Take, for example, your Google Business listing. If an internal employee manages it for you and they leave, taking the logins with them, you as the business owner has no control over it because you can’t get in. First of all, you have to work out why you can’t get in, then you have to contact them to ask for their logins – which they are likely to no longer have.
The one thing you can guarantee is that it will take a disproportionate amount of time and effort to recover control – and this is assuming that you parted on good terms…
And it’s the same with social media channels such as Facebook. If you are not the owner of your own social media, or you don’t have access to the hosting of your own website, or you don’t know where the URL is registered, or you don’t have full admin access, it almost always paves the way for difficulties.
And, when the employee leaves, they might not be able to help you even if they are willing to because they no longer have the information you need. And if they feel aggrieved in any way, they might be deliberately uncooperative.
Likewise, if you decide to change your agency, the old one can make things equally difficult by not giving the incoming agency the information necessary to take over your pages.
Naturally, it can depend on how and why you are parting ways – and often money is one of the main reasons. But whether you think they didn’t do a good job, or they think you haven’t paid them for what they did do, if they own the Facebook page, they don’t have to give it to you.

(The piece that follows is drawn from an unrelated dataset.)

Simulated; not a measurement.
{"formula": "Rb3AuGe4", "space_group": "Pmmn", "property": "point defect", "of": {"defect": "P on Ge's site", "site": ["Ge", "4f", 0.5543, 0.25, 0.5576]}, "method": {"name": "DD-RSH-CAM supercell at one k-point, with the atoms held where r²SCAN left them after a search in PBEsol, and corrected for its size", "program": "VASP 6.6.1, with our DFT code for the band gap and the permittivities, and pydefect 0.10.1 for the correction", "known_error": "Seventeen donors' levels were 0.19 eV from measured ones on average, but the six deeper than 0.1 eV were 0.4 off and the worst 1.7."}, "notes": ["Charges from +1 to −1 were calculated, in a supercell of 64 atoms whose images lie 13.9 Å apart. There, at one mean-value k-point, away from Γ, VASP relaxed eleven defect structures with PBEsol, and then, with r²SCAN, the best at each charge that the defect held. A relaxation stops, often at its first step in the second functional, once it is predicted to gain under 4 meV more in the first or 8 meV in the second, and that gain is counted. One that runs out of steps may have up to 50 meV left. The size correction (after Kumagai and Oba) uses a static permittivity of 9.1 to 16.0 by axis. Of two sites it is on the one that is lowest at a charge of +1, by 0.03 eV in PBEsol. Its other charges were started only there, and on another site its levels may differ.", "Only the nearest neighbours are listed, so longer bonds may be left out.", "A shallow level's depth isn't the hybrid's own, since the model takes its mass and permittivity from the study in r²SCAN.", "The remaining notes are on the crystal's structure and ground state.", "In an intermetallic compound, boride, carbide or silicide of a transition metal, the gap in r²SCAN can be too wide as well as too narrow."], "caution": "Some of these results are doubtful; see the notes after them.", "values": {"host_band_gap_eV": 1.52, "stable_charges": [1, 0], "further_charges_may_be_stable": true, "transition_levels": [{"charges": "+1/0", "above_valence_band_eV": 1.46, "below_conduction_band_eV": 0.06, "kind": "shallow donor"}]}, "structure": {"origin_choice": 2, "cell": {"a": 6.943, "b": 12.505, "c": 6.136}, "sites": [["Rb", "2a", 0.25, 0.25, 0.0705], ["Rb", "4e", 0.25, 0.0149, 0.6661], ["Au", "2b", 0.25, 0.75, 0.8096], ["Ge", "4e", 0.25, 0.6404, 0.1724], ["Ge", "4f", 0.5543, 0.25, 0.5576]], "relaxed_in": "r²SCAN", "starting_structure": "a measured one from the Crystallography Open Database"}, "ground_state": {"method": "r²SCAN", "program": "our DFT code", "energy_above_hull_meV_per_atom": 0, "magnetic_order": "none"}, "notes_on_the_results": {"notes": ["VASP then ran DD-RSH-CAM on three of the defect's structures and on the perfect cell, with the atoms held. Those are the states that were stable in r²SCAN or might become so, and the hybrid hasn't tested any other charge. The valence-band top is the perfect cell's highest level, moved by r²SCAN's step from its k-point to the true top, and the gap of 1.5 eV is DD-RSH-CAM's by our DFT code. These values leave out spin–orbit coupling, which narrows the ground state's gap by 0.09 eV. DD-RSH-CAM's share of exact exchange falls from 100% at short range to 12% at long range, which is the inverse of the crystal's electronic permittivity, and is half way between at 0.4 Å. Where a band edge is made of d levels whose shell isn't full, DD-RSH-CAM's gap can be far too wide: by 1 to 3 eV in the monoxides from MnO to NiO (Liu et al., 2020, J. Phys.: Condens. Matter 32, 015502). In our tests it is 0.7 eV too wide in TiO₂, whose shell is empty, and in LiCoO₂, whose cobalt has no moment, it is 6.5 eV where HSE06 gives 4.2.", "As the Fermi level rises through the gap, the defect's charge goes from +1 to 0. (+1/0) is shallow: no deeper state of its electron was found, and a hydrogen-like model with a calculated band mass of 0.59 free-electron masses binds it by roughly 0.062 eV. No negative state was found to be stable in the gap (but no starting structure put a second electron into the first one's distortion).", "Counting from the valence-band top, the study from r²SCAN's energies, in HSE06's gap of 1.3 eV, has (+1/0) at 1.13 eV. That puts (+1/0) 0.19 eV below HSE06's conduction-band bottom. That study's energy at a charge of 0 isn't plain r²SCAN's, whose self-interaction tends to spread a carrier. The trapped electron's energy is taken from its orbital, as calculated in the same structure without that carrier. Not all of that study's levels are settled.", "At a charge of +1, it has 3 Ge at 2.41 to 2.56 Å and 1 Au at 2.53 Å, where Ge had 3 Ge at 2.54 to 2.72 Å and 1 Au at 2.63 Å.", "At a charge of −1 the extra electrons spread widely from each of the search's usual starting structures that settled in PBEsol, whose conduction band lies too low. So four distorted starting structures were relaxed again at a k-point where that band lies 0.08 eV higher. The lowest structure that kept those electrons localised wasn't the best at that charge back at the usual k-point. A DX centre isn't ruled out.", "These further numbers aren't settled. Another state at a charge of 0 isn't counted, since a carrier has a wide orbital, which in so small a cell gains too much by exchange with itself. If it is counted, then by DD-RSH-CAM's own states, at +1 and 0, (+1/0) lies 0.06 eV inside the conduction band. The energy of so spread an electron depends on the cell. At its one k-point, the perfect crystal's lowest empty level lies 0.46 eV above the conduction-band bottom, and the electron gains up to 0.18 eV by exchange with itself."]}, "run_times": {"this_property": ["Our DFT code, r²SCAN DFPT permittivity and Born charges with their ground state (16 atoms, 48 k-points, 168-point k-mesh for the density and further k-points of its own for the field's response): 2.6 min on 16 vCPUs (AMD EPYC).", "Our DFT code, RPA@r²SCAN dielectric matrix at one q-point with its ground state (16 atoms, 2 k-points, 2,222 empty bands, 100 eV screening cutoff): 2.5 min on 16 vCPUs (AMD EPYC).", "Our DFT code, DD-RSH-CAM single point (16 atoms, 32 k-points): 1.9 min on 32 vCPUs (AMD EPYC).", "Our DFT code, DD-RSH-CAM's screened stand-in single point with band energies (16 atoms, 32 k-points, bands at 5 k-points): 3.8 min on 32 vCPUs (AMD EPYC).", "Our DFT code, r²SCAN single point (16 atoms, 18 k-points): 15 s on 4 vCPUs (AMD EPYC).", "Our DFT code, HSE06 single point with band energies (16 atoms, 32 k-points, bands at 5 k-points): 3.3 min on 32 vCPUs (AMD EPYC).", "Our DFT code, r²SCAN single point with band energies (16 atoms, 75 k-points, bands at 4 k-points): 29 s on 4 vCPUs (AMD EPYC).", "Our DFT code, r²SCAN DFPT Γ-point phonons, permittivity and Born charges with their ground state (16 atoms, 48 k-points, 168-point k-mesh for the density and further k-points of its own for the field's response): 4.0 min on 16 vCPUs (AMD EPYC).", "pydefect, finite-size charge corrections, 21 runs: 2 to 3 s each on 4 vCPUs, summing to 46 s.", "Its runs, timed or not, include those on the perfect crystal, and the semilocal search for the defect's structures."]}}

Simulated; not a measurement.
{"formula": "Ba2OTe", "space_group": "Cmcm", "property": "lattice thermal conductivity", "of": {"temperature_K": 300}, "method": {"name": "the phonons' Boltzmann equation with three-phonon, four-phonon and isotope scattering, and wave-like tunnelling between branches, on forces from r²SCAN+rVV10", "program": "The DFT code, phono3py 4.13 and FourPhonon 1.3, with our own scripts for the force constants", "known_error": "In our test of r²SCAN near 300 K on 44 crystals that are bonded in three dimensions, it lay typically 13% above single crystals' measured values and 50% above polycrystals', and one in ten was off by a factor of 2."}, "notes": ["The crystal is taken as perfectly ordered, and any mixing of its elements on one kind of site, as in a solid solution, would usually lower the conductivity, and greatly if their masses differ widely.", "The conductivity is a mean over directions, for the perfect lattice as it is at 0 K, whether or not that survives to this temperature.", "The force constants were fitted to the forces in 140 randomly displaced supercells, with Born charges found by perturbation theory with r²SCAN.", "The strongest bonds set the cubic forces' share, which says little of a loosely held atom.", "The carriers' medians are weighted by the heat that each mode carries, and that of the free path needn't be the product of the other two. These medians follow whichever modes still carry the heat, so more scattering can raise them.", "Branches are counted from the lowest at each wavevector.", "The phonons' mesh has 1,350 wavevectors, and a listed mode's share of the heat is that of all its equivalent wavevectors together. The modes nearest Γ also stand for the longer waves that the mesh misses, so their shares, and those of the lowest frequencies, depend on the mesh. The four-phonon rates are sampled at random, so the lifetime and share of a mode that is scattered mostly that way can be far off.", "Tunnelling between branches is in the conductivity, and is left out of the shares of the heat and of the medians.", "An element's sites are numbered in the order in which the structure lists them.", "Wavevectors q are in the reciprocal axes of the conventional cell. After ≡ comes the shortest equivalent one.", "The values leave out spin–orbit coupling.", "The remaining notes are on the crystal's structure and ground state.", "The gap in r²SCAN+rVV10 is typically 20 to 30% too narrow, by our tests."], "caution": "The crystal's structure or ground state is in some doubt; see the notes after the results.", "values": {"conductivity_W_per_m_K": 1.5, "conductivity_by_axis_W_per_m_K": {"a": 1.9, "b": 1.3, "c": 1.2}, "isotopically_pure_conductivity_W_per_m_K": 1.5, "conductivity_in_100_nm_grains_W_per_m_K": 1.2, "conductivity_by_axis_within_one_100_nm_grain_W_per_m_K": {"a": 1.6, "b": 1.0, "c": 1.0}, "frequency_below_which_heat_is_carried_in_100_nm_grains_cm-1": {"50%": 57, "90%": 259}, "percent_of_heat_by_the_lowest_three_branches_in_100_nm_grains": 36, "lattice_thermal_diffusivity_mm2_per_s": 1.2, "isochoric_heat_capacity_MJ_per_m3_K": 1.19, "heat_carriers": {"median_free_path_nm": 8.6, "median_speed_km_per_s": 1.7, "median_lifetime_ps": 5.8, "percent_of_heat_capacity_that_carries_half_the_heat": 3.2}, "frequency_below_which_heat_is_carried_cm-1": {"50%": 46, "90%": 224}, "percent_of_heat_by_frequency_cm-1": {"0 to 50": 53, "50 to 100": 28, "100 to 150": 8, "150 to 200": 0, "200 to 250": 2, "250 to 300": 5, "over 300": 4}, "percent_of_heat_by_branch": {"1": 18, "2": 18, "3": 10, "4": 9, "5": 6, "6": 3, "7 to 24": 36}, "modes_that_carry_the_most_heat": [{"branch": 3, "at": "q = (0, 1/5, 0)", "equivalent_wavevectors": 2, "frequency_cm-1": 15, "speed_km_per_s": 3.4, "lifetime_ps": 70, "percent_of_heat": 2.3}, {"branch": 1, "at": "q = (1/15, 1/5, 0)", "equivalent_wavevectors": 4, "frequency_cm-1": 11, "speed_km_per_s": 1.7, "lifetime_ps": 140, "percent_of_heat": 2.2}, {"branch": 2, "at": "q = (0, 0, 1/9)", "equivalent_wavevectors": 2, "frequency_cm-1": 10, "speed_km_per_s": 1.9, "lifetime_ps": 95, "percent_of_heat": 1.2}, {"branch": 2, "at": "q = (1/15, 1/5, 0)", "equivalent_wavevectors": 4, "frequency_cm-1": 11, "speed_km_per_s": 1.8, "lifetime_ps": 67, "percent_of_heat": 1.2}, {"branch": 1, "at": "q = (1/15, 1/5, 1/9)", "equivalent_wavevectors": 8, "frequency_cm-1": 13, "speed_km_per_s": 1.6, "lifetime_ps": 45, "percent_of_heat": 1.2}, {"branch": 1, "at": "q = (1/15, 0, 0)", "equivalent_wavevectors": 2, "frequency_cm-1": 10, "speed_km_per_s": 2.0, "lifetime_ps": 84, "percent_of_heat": 1.1}, {"branch": 3, "at": "q = (0, 0, 1/9)", "equivalent_wavevectors": 2, "frequency_cm-1": 16, "speed_km_per_s": 3.1, "lifetime_ps": 35, "percent_of_heat": 1.1}, {"branch": 3, "at": "q = (1/15, 0, 0)", "equivalent_wavevectors": 2, "frequency_cm-1": 19, "speed_km_per_s": 3.7, "lifetime_ps": 23, "percent_of_heat": 1.1}], "heat_capacity_weighted_anharmonic_linewidth_percent_of_frequency": 3.6, "cubic_forces_at_classical_thermal_displacements_percent_of_harmonic": 20, "four_phonon_percent_of_heat_carrying_phonons_scattering": 19, "tunnelling_percent_of_conductivity": 9}, "structure": {"cell": {"a": 4.503, "b": 15.529, "c": 7.578}, "sites": [["Ba", "4a", 0, 0, 0], ["Ba", "4c", 0, 0.3102, 0.25], ["O", "4c", 0, 0.8896, 0.25], ["Te", "4c", 0, 0.6281, 0.25]], "relaxed_in": "r²SCAN+rVV10", "starting_structure": "a calculated one from the Open Quantum Materials Database"}, "ground_state": {"method": "r²SCAN+rVV10", "program": "dft", "energy_above_hull_meV_per_atom": 92, "magnetic_order": "none"}, "notes_on_the_results": {"notes": ["The conductivity would be 30% higher without four-phonon scattering, and 2% lower in the relaxation-time approximation.", "Our own correction for the longest sound waves, which phono3py's mesh samples poorly, gives 7% of the conductivity.", "The grains' walls are taken to scatter every phonon. The conductivity in grains includes 0.13 W/(m K) of tunnelling, which was calculated again with the walls' scattering added to the modes' widths. The values by axis within one grain include tunnelling.", "Tunnelling isn't calculated again for the mean values without four-phonon scattering and with one isotope of each element, but is held at 0.13 W/(m K).", "By the fitted force constants, the lowest optical mode at Γ is 25 cm⁻¹, with 78% of its kinetic energy on Ba (50% on Ba2 and 29% on Ba1) and 22% on Te; and the lowest mode of the waves that double the cell, at the zone-boundary point q = (1, 0, 0) ≡ (0, 1, 0), is 17 cm⁻¹, moving the atoms mostly along c, with 50% of its kinetic energy on Ba (47% on Ba1) and 46% on Te. Under 40 cm⁻¹ the fit can be off by tens of cm⁻¹, and can hide a weak instability. A mode can be low because its atoms are heavy, so these shares needn't show which atom is held most loosely.", "A separate calculation of its harmonic spectrum, by frozen waves, found no imaginary mode at its own wavevectors.", "The remaining notes are on the crystal's structure and ground state.", "The crystal's relaxation began in space group Cmc2_1 with 8 atoms in the primitive cell, and ended within 0.03 Å of the higher symmetry of space group Cmcm.", "The crystal lies 92 meV per atom above another structure of this formula, a measured one (COD 1562112) in space group P4/nmm."]}, "run_times": {"this_property": ["Drawing of randomly displaced supercells: 1 s on 4 vCPUs (Intel Xeon).", "r²SCAN+rVV10 single point, 36 runs: from 24 s (24 atoms, 2×2×2 k-mesh) to 32 s (24 atoms, 8 k-points) on 4 vCPUs (Intel Xeon), summing to 17 min.", "r²SCAN+rVV10 single point, 108 runs: from 6 s (40 atoms, 4 k-points) to 35 s (40 atoms, 2×2×2 k-mesh) on 16 vCPUs, summing to 24 min.", "r²SCAN DFPT permittivity and Born charges with their ground state (8 atoms, 72 k-points, further k-points of its own for the field's response): 48 s on 16 vCPUs (Intel Xeon).", "phono3py and FourPhonon, phonon Boltzmann transport with three-phonon scattering and randomly sampled four-phonon processes, after a fit of force constants to given forces (8 atoms, 1,350 three-phonon q-points): 2.7 min on 16 vCPUs (Intel Xeon).", "Together these used 8.3 vCPU-hours."]}}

Regardless of the circumstances, it makes for an inevitable mad scramble to get the information as quickly as possible – together with huge amounts of frustration.
Knowing that if you’d created a backed-up central repository for passwords you would still have access regardless of staff turnover, or that when you changed your agency the new one could have acted quickly and seamlessly, is cold comfort during the crisis when you’re losing time and money.
The point is that your presence on social media pages are company assets – just like your cars or computers.
You own them and you can, and should, be able to manage them yourself.